Who knows, perhaps Tim might one day cross the Tiber. We leave such things to the Lord after we have savaged the roots of the Anglican Church on that persons blog. However, I do always get a bit annoyed by Anglicans or anyone who admire sthe Holy Father's intellect so much, at the expense of the Office he holds. It has to be said, that if the Pope was a total ignoramous (which someone called me on Tim's blog), he would still be the Pope, he would still be the Sucessor of St Peter, he would still be the Prince of the Apostles and he would still have the Authority given by Christ to St Peter to teach all nations, baptising in the Name of the Father, the Son and the Holy Spirit. If the Pope had never read a single word of St Thomas Aquinas, St Augustine, St Teresa of Avila, St Anselm or Pope St Gregory the Great, if I met him, I'd still kiss his hands and his feet, because...its the bloody Pope!!!!!!

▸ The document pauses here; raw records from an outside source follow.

At the ML-r2SCAN level, tetragonal AuPd4Sr2As3 (P-4m2, tetragonal) shows a reflectance at 550 nm of 48 %.

At the ML-r2SCAN level, V3Pd4Pt12Au14 (I4/mmm) shows a reflectance at 550 nm of 66 %.

According to ML-r2SCAN, Sr3Ir2Ga4 (C2/m) has a reflectance at 550 nm of 49 %.

At the ML-r2SCAN level, trigonal In4CuTi3La2 (P-31m, trigonal) shows a reflectance at 550 nm of 53 %.

According to ML-r2SCAN+rVV10, rhombohedral Sn2CoSe (R-3m, rhombohedral) has a reflectance at 550 nm of 53 %.

At the ML-r2SCAN level, cubic CrCuSiMo2W (F-43m, cubic) shows a reflectance at 550 nm of 58 %.

According to ML-r2SCAN, orthorhombic SnPd6Mg5 (Cmmm, orthorhombic) has a reflectance at 550 nm of 56 %.

According to ML-r2SCAN, hexagonal Bi2CrHf6 (P-62m, hexagonal) has a reflectance at 550 nm of 51 %.

According to ML-r2SCAN, tetragonal Ag2Ni9FeY (I4/mmm, tetragonal) has a reflectance at 550 nm of 63 %.

At the ML-r2SCAN level, PdCu9Au2 (P4/mmm) shows a reflectance at 550 nm of 65 %.

According to ML-r2SCAN, orthorhombic RuSc3 (Pnma, orthorhombic) has a reflectance at 550 nm of 52 %.

According to ML-r2SCAN, tetragonal CoLaO4Si2 (P4/mmm, tetragonal) has a reflectance at 550 nm of 25 %.

According to ML-r2SCAN, monoclinic Al2AgCo2 (C2/c, monoclinic) has a reflectance at 550 nm of 51 %.

According to ML-r2SCAN, trigonal Zn2Pt2CuLa (P-3m1, trigonal) has a reflectance at 550 nm of 57 %.

At the ML-r2SCAN level, trigonal Sn2NbScZr3As (P3m1, trigonal) shows a reflectance at 550 nm of 49 %.

At the ML-r2SCAN level, Hf2ZnRu5Ge2 (P4/mbm) shows a reflectance at 550 nm of 50 %.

Which is exactly the spirit in which Bishops should receive both the Holy Father's invitation to the Anglicans and Summorum Pontificum. In fact some of our Bishops are like Anglicans who say, "The Holy Father has a formidable intellect. He is a capable and profoundly wise theologian. His grasp of matters theological and his exegesis of even the current economic situation and the negative consequences of sin upon the human family are breathtaking." Then, five minutes later someone goes up to the Bishop and says, 'Your Lordship! The Holy See, at the behest of His Holiness himself has liberated the Traditional Latin Mass. He's written you a personal letter to invite you to follow this new liturgical renewal of the Church! What do you think?!"

The Bishop says, "Nah, that sounds silly. I'll carry on doing my own thing."

Just thought I'd mention that.

1 comment:

Natasa said...

I keep wondering if there is a way for the Pope to put serious pressure on bishops. Is there? Seeing all that he has achieved in just a few years I somehow expect him to do something about them as well.